Religious Believers Happier than Atheists and Agnostics: Study

By Hilary White

 

LONDON, March 18, 2008 (LifeSiteNews.com) - Another study has found that sincere and active religious belief makes people happy, the Daily Mail reports.

 

Statistical analysis has shown repeatedly that church attendance, family life and stable marriages are the building blocks of a happy life.

 

Prof. Andrew Clark of the Paris School of Economics, and Dr. Orsolya Lelkes of the European Centre for Social Welfare Policy and Research presented their research at the conference of the Royal Economic Society in Coventry. They said that religious believers are happier overall than atheists or agnostics. More than this, regular church attendance and an active prayer life make people even happier than passive belief alone.

 

Data gleaned from thousands of Europeans and British people say that religion can help people cope with life's disappointments and difficulties including the most stressful, such as the death of loved ones, divorce and unemployment. Religious believers have higher levels of satisfaction and suffer less psychological damage from life's troubles.

 

Meanwhile, church attendance in Britain and elsewhere continues its decades-long decline. Recent figures show a 500,000 fall in typical Sunday attendance in Britain since the last comparable research in 1998. Although these numbers can be seen most clearly in attendance at the Church of England and despite what is being called the "anomalous" and probably temporary rise in attendance at Catholic churches caused by an influx of eastern European immigrants to the UK, Catholic church attendance has also plummeted since the high point of the early 1960's. 

 

But the numbers of people who believe is falling even faster than attendance at weekly church services. People who identified themselves as members of the official state religion have dropped by 40 per cent since 1983. A 2005 study said that only 50 per cent of children are likely to retain the religious faith of their upbringing. The report suggested that the decline in religious belief through the generations is already too far gone for any reversal.

 

The author one study, Dr.

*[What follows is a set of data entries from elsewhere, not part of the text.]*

1. exchange reaction MoO<sub>2</sub>Br<sub>2</sub>(g) + Al(C<sub>2</sub>H<sub>5</sub>)<sub>3</sub>(g) → MoO<sub>2</sub>(C<sub>2</sub>H<sub>5</sub>)Br(g) + Al(C<sub>2</sub>H<sub>5</sub>)<sub>2</sub>Br(g): transition-state theory with Eckart tunneling on PBE0-D3(BJ)//ωB97X-D3(BJ) (remark: not checked against measurements; overstated, as the saddle lies below the reactants) log10 of the high-pressure-limit rate constant (cm³ molecule⁻¹ s⁻¹) at 100 °C -10.8, log10 of the high-pressure-limit rate constant (cm³ molecule⁻¹ s⁻¹) at 200 °C -12.0, log10 of the high-pressure-limit rate constant (cm³ molecule⁻¹ s⁻¹) at 300 °C -12.7, log10 of the high-pressure-limit rate constant (cm³ molecule⁻¹ s⁻¹) at 400 °C -13.2
2. gas-phase reaction Si(OCH3)3(CH2CH2CH3) + SiH3NHSiH3 → Si(OCH3)2(N(SiH3)2)(CH2CH2CH3) + CH3OH, second reactant: a molecular model of an imide bridge; surface modeled: silicon nitride: transition-state theory with Eckart tunneling on PBE0-D3(BJ)//ωB97X-D3(BJ) (remark: not checked against measurements) log10 of the high-pressure-limit rate constant (cm³ molecule⁻¹ s⁻¹) at 100 °C -34.4, log10 of the high-pressure-limit rate constant (cm³ molecule⁻¹ s⁻¹) at 200 °C -30.8, log10 of the high-pressure-limit rate constant (cm³ molecule⁻¹ s⁻¹) at 300 °C -28.3, log10 of the high-pressure-limit rate constant (cm³ molecule⁻¹ s⁻¹) at 400 °C -26.6
3. gas-phase oxidative addition Rh(C2H4)Cp + H2O → RhH(C2H4)Cp(OH): transition-state theory with Eckart tunneling on r2SCAN-D4//ωB97X-D3(BJ) (remark: the same calculation in ωB97M-V missed its lab check on rates; may be far slower at low pressure) log10 of the high-pressure-limit rate constant (cm³ molecule⁻¹ s⁻¹) at 100 °C -14.3, log10 of the high-pressure-limit rate constant (cm³ molecule⁻¹ s⁻¹) at 200 °C -14.1, log10 of the high-pressure-limit rate constant (cm³ molecule⁻¹ s⁻¹) at 300 °C -14.0, log10 of the high-pressure-limit rate constant (cm³ molecule⁻¹ s⁻¹) at 400 °C -13.9
4. addition reaction MoOCl<sub>4</sub> + H<sub>2</sub> → MoH(OH)Cl<sub>4</sub> in the gas phase: transition-state theory with Eckart tunneling on r2SCAN-D4//ωB97X-D3(BJ) (remark: not checked against measurements; may be far slower at low pressure) log10 of the high-pressure-limit rate constant (cm³ molecule⁻¹ s⁻¹) at 100 °C -39.9, log10 of the high-pressure-limit rate constant (cm³ molecule⁻¹ s⁻¹) at 200 °C -34.4, log10 of the high-pressure-limit rate constant (cm³ molecule⁻¹ s⁻¹) at 300 °C -30.6, log10 of the high-pressure-limit rate constant (cm³ molecule⁻¹ s⁻¹) at 400 °C -27.8
5. the gas-phase abstraction AlCl3 + CH3 → AlCl2 + CH3Cl: transition-state theory with Eckart tunneling on ωB97M-V//ωB97X-D3(BJ) log10 of the high-pressure-limit rate constant (cm³ molecule⁻¹ s⁻¹) at 100 °C -31.3, log10 of the high-pressure-limit rate constant (cm³ molecule⁻¹ s⁻¹) at 200 °C -27.4, log10 of the high-pressure-limit rate constant (cm³ molecule⁻¹ s⁻¹) at 300 °C -24.8, log10 of the high-pressure-limit rate constant (cm³ molecule⁻¹ s⁻¹) at 400 °C -22.9
6. gas-phase reaction Al(CH3)3 + Si(OH)(NH2)3 → Al(OSi(NH2)3)(CH3)2 + CH4, second reactant: a molecular model of a silanol on nitride; surface modeled: silicon nitride: transition-state theory with Eckart tunneling on r2SCAN-D4//ωB97X-D3(BJ) (remark: not checked against measurements; overstated, as the saddle lies below the reactants) log10 of the high-pressure-limit rate constant (cm³ molecule⁻¹ s⁻¹) at 100 °C -9.6, log10 of the high-pressure-limit rate constant (cm³ molecule⁻¹ s⁻¹) at 200 °C -10.4, log10 of the high-pressure-limit rate constant (cm³ molecule⁻¹ s⁻¹) at 300 °C -11.3, log10 of the high-pressure-limit rate constant (cm³ molecule⁻¹ s⁻¹) at 400 °C -11.8
7. gas-phase reaction Si(CH3)2(N(CH3)2)2 + cyclo[NHSiH2NHSiH2] → Si(CH3)2(N(CH3)2)(cyclo[NSiH2NHSiH2]) + HN(CH3)2, second reactant: a molecular model of a silazane ring of two Si; surface modeled: silicon nitride: transition-state theory with Eckart tunneling on r2SCAN-D4//ωB97X-D3(BJ) (remark: not checked against measurements; a structure keeps a stray imaginary mode) log10 of the high-pressure-limit rate constant (cm³ molecule⁻¹ s⁻¹) at 100 °C -31.7, log10 of the high-pressure-limit rate constant (cm³ molecule⁻¹ s⁻¹) at 200 °C -28.4, log10 of the high-pressure-limit rate constant (cm³ molecule⁻¹ s⁻¹) at 300 °C -26.2, log10 of the high-pressure-limit rate constant (cm³ molecule⁻¹ s⁻¹) at 400 °C -24.7
8. exchange reaction MoOF<sub>4</sub>(g) + AlH<sub>3</sub>(g) → MoH(O)F<sub>3</sub>(g) + AlH<sub>2</sub>F(g): transition-state theory with Eckart tunneling on ωB97M-V//ωB97X-D3(BJ) (remark: not checked against measurements; in ωB97M-V at 300 °C it's limited by collisions, so only an upper bound; overstated, as the saddle lies below the reactants; the pair may be trapped as a complex) log10 of the high-pressure-limit rate constant (cm³ molecule⁻¹ s⁻¹) at 100 °C -9.4, log10 of the high-pressure-limit rate constant (cm³ molecule⁻¹ s⁻¹) at 200 °C -9.3, log10 of the high-pressure-limit rate constant (cm³ molecule⁻¹ s⁻¹) at 300 °C -9.3, log10 of the high-pressure-limit rate constant (cm³ molecule⁻¹ s⁻¹) at 400 °C -9.2
9. the gas-phase reaction HfCl4 + Si(OH)(NH2)3 → Hf(OSi(NH2)3)Cl3 + HCl, second reactant: a molecular model of a silanol on nitride; surface modeled: silicon nitride: transition-state theory with Eckart tunneling on ωB97M-V//ωB97X-D3(BJ) (remark: not checked against measurements; another of the model's groups binds in the highest saddle, which may lie too low; overstated, as the saddle lies below the reactants) log10 of the high-pressure-limit rate constant (cm³ molecule⁻¹ s⁻¹) at 100 °C -9.6, log10 of the high-pressure-limit rate constant (cm³ molecule⁻¹ s⁻¹) at 200 °C -10.3, log10 of the high-pressure-limit rate constant (cm³ molecule⁻¹ s⁻¹) at 300 °C -11.2, log10 of the high-pressure-limit rate constant (cm³ molecule⁻¹ s⁻¹) at 400 °C -11.9
10. gas-phase reaction WF6 + Si(OCH3)(OSiH3)3 → W(OSi(OSiH3)3)F5 + CH3F, second reactant: a molecular model of a methoxy group; surface modeled: silica: transition-state theory with Eckart tunneling on PW6B95-D3(BJ)//ωB97X-D3(BJ) (remark: not checked against measurements) log10 of the high-pressure-limit rate constant (cm³ molecule⁻¹ s⁻¹) at 100 °C -45.7, log10 of the high-pressure-limit rate constant (cm³ molecule⁻¹ s⁻¹) at 200 °C -39.4, log10 of the high-pressure-limit rate constant (cm³ molecule⁻¹ s⁻¹) at 300 °C -35.2, log10 of the high-pressure-limit rate constant (cm³ molecule⁻¹ s⁻¹) at 400 °C -32.3
11. gas-phase reaction MoF6 + C6H5OH → Mo(OC6H5)F5 + HF, second reactant: a molecular model of a phenolic hydroxyl; surface modeled: an oxidised carbon mask, or a resist: transition-state theory with Eckart tunneling on PBE0-D3(BJ)//ωB97X-D3(BJ) (remark: not checked against measurements) log10 of the high-pressure-limit rate constant (cm³ molecule⁻¹ s⁻¹) at 100 °C -22.8, log10 of the high-pressure-limit rate constant (cm³ molecule⁻¹ s⁻¹) at 200 °C -21.3, log10 of the high-pressure-limit rate constant (cm³ molecule⁻¹ s⁻¹) at 300 °C -20.2, log10 of the high-pressure-limit rate constant (cm³ molecule⁻¹ s⁻¹) at 400 °C -19.5
12. oxidative addition reaction W(CO)<sub>5</sub> + Si<sub>2</sub>H<sub>6</sub> → W(SiH<sub>3</sub>)<sub>2</sub>(CO)<sub>5</sub> in the gas phase: transition-state theory with Eckart tunneling on ωB97M-V//ωB97X-D3(BJ) (ωB97X-V for some structures) (remark: this method missed its lab check on rates; overstated, as the saddle lies below the reactants; may be far slower at low pressure) log10 of the high-pressure-limit rate constant (cm³ molecule⁻¹ s⁻¹) at 100 °C -11.5, log10 of the high-pressure-limit rate constant (cm³ molecule⁻¹ s⁻¹) at 200 °C -12.0, log10 of the high-pressure-limit rate constant (cm³ molecule⁻¹ s⁻¹) at 300 °C -12.4, log10 of the high-pressure-limit rate constant (cm³ molecule⁻¹ s⁻¹) at 400 °C -12.6
13. the gas-phase protolysis RuCp2 + HCl → RuCpCl + CpH: transition-state theory with Eckart tunneling on PBE0-D3(BJ)//ωB97X-D3(BJ) (remark: the same calculation in ωB97M-V missed its lab check on rates) log10 of the high-pressure-limit rate constant (cm³ molecule⁻¹ s⁻¹) at 100 °C -33.0, log10 of the high-pressure-limit rate constant (cm³ molecule⁻¹ s⁻¹) at 200 °C -28.6, log10 of the high-pressure-limit rate constant (cm³ molecule⁻¹ s⁻¹) at 300 °C -25.7, log10 of the high-pressure-limit rate constant (cm³ molecule⁻¹ s⁻¹) at 400 °C -23.7
14. gas-phase silylation Ru(EtCp)(dmpd) + SiH4 → Ru(EtCp)(SiH3) + Hdmpd, Hdmpd: 2,4-dimethyl-1,3-pentadiene, dmpd: 2,4-dimethylpentadienyl: transition-state theory with Eckart tunneling on PBE0-D3(BJ)//ωB97X-D3(BJ) (remark: not checked against measurements; in ωB97M-V at 300 °C it's limited by the products' separation, so only an upper bound) log10 of the high-pressure-limit rate constant (cm³ molecule⁻¹ s⁻¹) at 100 °C -34.4, log10 of the high-pressure-limit rate constant (cm³ molecule⁻¹ s⁻¹) at 200 °C -28.2, log10 of the high-pressure-limit rate constant (cm³ molecule⁻¹ s⁻¹) at 300 °C -24.1, log10 of the high-pressure-limit rate constant (cm³ molecule⁻¹ s⁻¹) at 400 °C -21.3
15. the gas-phase oxidative addition Pt(CH3)2(CO) + H2 → PtH2(CH3)2(CO): transition-state theory with Eckart tunneling on PBE0-D3(BJ)//ωB97X-D3(BJ) (remark: the same calculation in ωB97M-V missed its lab check on rates; needs a change of spin, so may be far slower; may be far slower at low pressure; a path in another spin may be far faster; strong spin-orbit coupling is left out) log10 of the high-pressure-limit rate constant (cm³ molecule⁻¹ s⁻¹) for the triplet pathway at 100 °C -36.6, log10 of the high-pressure-limit rate constant (cm³ molecule⁻¹ s⁻¹) for the triplet pathway at 200 °C -31.2, log10 of the high-pressure-limit rate constant (cm³ molecule⁻¹ s⁻¹) for the triplet pathway at 300 °C -27.7, log10 of the high-pressure-limit rate constant (cm³ molecule⁻¹ s⁻¹) for the triplet pathway at 400 °C -25.2
16. the gas-phase reaction MoO2Br2 + HOSiH2OSiH2OH → MoO2(OSiH2OSiH2OH)Br + HBr, second reactant: a molecular model of a pair of neighbouring silanols; surface modeled: silica: transition-state theory with Eckart tunneling on ωB97M-V//ωB97X-D3(BJ) (remark: not checked against measurements; a proton relay through the neighboring OH wasn't searched, and can be far lower; another of the model's groups binds in the highest saddle, which may lie too low) log10 of the high-pressure-limit rate constant (cm³ molecule⁻¹ s⁻¹) at 100 °C -17.3, log10 of the high-pressure-limit rate constant (cm³ molecule⁻¹ s⁻¹) at 200 °C -17.2, log10 of the high-pressure-limit rate constant (cm³ molecule⁻¹ s⁻¹) at 300 °C -17.1, log10 of the high-pressure-limit rate constant (cm³ molecule⁻¹ s⁻¹) at 400 °C -17.0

David Voas, said the loss of faith in Britain "is not temporary or accidental, it is a generational phenomenon - the decline has continued year on year. The fact that children are only half as likely to believe as their parents indicates that, as a society, we are at an advanced stage of secularisation." In 2000, a survey found that half of all adults in the UK say they have no religious affiliation, a 13 percent increase from 1983.